The honest answer is that the island chose me before I chose it. I spent every summer of my childhood on these streets. I knew which docks creaked, which alleys flooded in winter, which neighbors left their porch lights on past midnight. By the time I was old enough to think about a career, the island was already part of how I understood the world.
I still left for a while. I went to school, I worked in a different city, I built things that had nothing to do with houses. Most of what I learned in those years was useful. Some of it was not. But all of it pointed me back here.
Why I came back
I came back because my father called and asked if I would come work a season with him. I said yes thinking I would stay one summer. I stayed because the work was harder than I expected and more satisfying than I had let myself imagine. There is a particular feeling you get on a job site when a framing crew finishes the last wall of a second story on a Friday afternoon and the house, for the first time, looks like itself. I did not know I had been missing that feeling until I felt it again.

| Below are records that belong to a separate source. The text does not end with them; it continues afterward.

Computed values

With r2SCAN+rVV10 shifted to the HSE06 gap, we obtain for Sc(NH3)(NH2)F2 (P21/c) an optical absorption edge at 1 μm⁻¹ (direct transitions only) of 6.88 eV, a theoretical absorption onset relative to the band gap of 0.04 eV, an optical absorption edge at 10 μm⁻¹ (direct transitions only) of 6.92 eV, an α_dir(589 nm) of 0.00 per μm and a η_max of an ideal 0.5 μm thick solar cell (direct transitions only) of 0.0 %.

First-principles data

1. MoCl3, sheet, +1.2% biaxial strain in its plane: HSE06@PBE VBM depth below vacuum 5.89 eV
2. GeO, free-standing 2D crystal: PBE VBM depth below vacuum 5.60 eV
3. MoO$_{8}$V$_{2}$, free-standing 2D crystal, uniaxial ε = +1% along the shortest lattice translation: rSCAN (remark: doubtful) VBM depth below vacuum 8.80 eV
4. Sn3S4Se2, sheet, +1.5% biaxial strain in its plane: PBE (remark: doubtful) VBM depth below vacuum 6.24 eV
5. WPCl, sheet: HSE06@PBE (remark: doubtful: the step to a band edge, which was taken from another method's bands, may not hold here) VBM depth below vacuum 6.73 eV
6. GeSSe, free-standing 2D crystal: WC (remark: doubtful) VBM depth below vacuum 5.73 eV
7. B$_{2}$NP, free-standing 2D crystal, uniaxial ε = +0.8% along the shortest lattice translation: PBEsol VBM depth below vacuum 5.01 eV
8. WMoO6, sheet, -1% biaxial strain in its plane: HSE06 (remark: doubtful) VBM depth below vacuum 9.77 eV
9. MoS2, sheet: LDA VBM depth below vacuum 6.04 eV
10. Bi$_{3}$SbSe$_{6}$, free-standing 2D crystal, uniaxially strained in-plane by -1%, normal to a shortest lattice vector: rSCAN (remark: doubtful) VBM depth below vacuum 6.02 eV
11. ordered MoSe$_{1.5}$S$_{0.5}$, free-standing 2D crystal: PBE (remark: doubtful) VBM depth below vacuum 5.61 eV
12. SSc$_{2}$SeTe, free-standing 2D crystal: PBE+SOC (remark: doubtful) VBM depth below vacuum 5.29 eV
13. BiScSe$_{2}$Te, free-standing 2D crystal: PBE (remark: doubtful) VBM depth below vacuum 5.19 eV
14. Pd2TeSeS2, sheet, +1% biaxial strain in its plane: r2SCAN (remark: doubtful) VBM depth below vacuum 5.46 eV
15. ordered Mo$_{0.25}$W$_{0.75}$Se$_{2}$, free-standing 2D crystal, in-plane strain: +3%, biaxial: LAK VBM depth below vacuum 5.42 eV
16. GeSe, sheet: PBE VBM depth below vacuum 4.55 eV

The other thing that brought me back was the way my father ran the business. He still walked every site. He still answered the phone. He treated the people who worked for him the same way he treated the people who hired him, which is to say carefully and without hurry. I had worked in places that did not do this. I knew the difference.
Why I stayed
I stayed because the island keeps teaching me things. Every project here has a constraint that no other project would have. The lots are narrow. The setbacks are tight. The salt air does what the salt air does. The neighbors are close enough that a long demolition makes everyone unhappy, and a quiet job site is the kind of thing people notice and remember.
I stayed because the families who hire us are usually the same families whose grandparents hired us. There is no other place I have worked where the work is this continuous, this generational. You finish a kitchen for someone, and ten years later their daughter calls because she has bought the house two doors down and wants the same hand on it.
"The island is small enough that every project is a kind of promise to the neighborhood. We build like that promise matters, because on Balboa it does."
I stayed because of my father, too. He is still the first person at the site in the morning. He is still the one who notices the thing nobody else noticed. Working with him has been a long apprenticeship that does not end. I am grateful for it.
And I stayed because, in the end, the island is home. The houses we build here are not just houses. They are the places people raise children, host their parents, write their books, recover from hard years, and welcome their grandchildren. To be the family that helps other families do those things is a quiet kind of privilege. I do not take it lightly.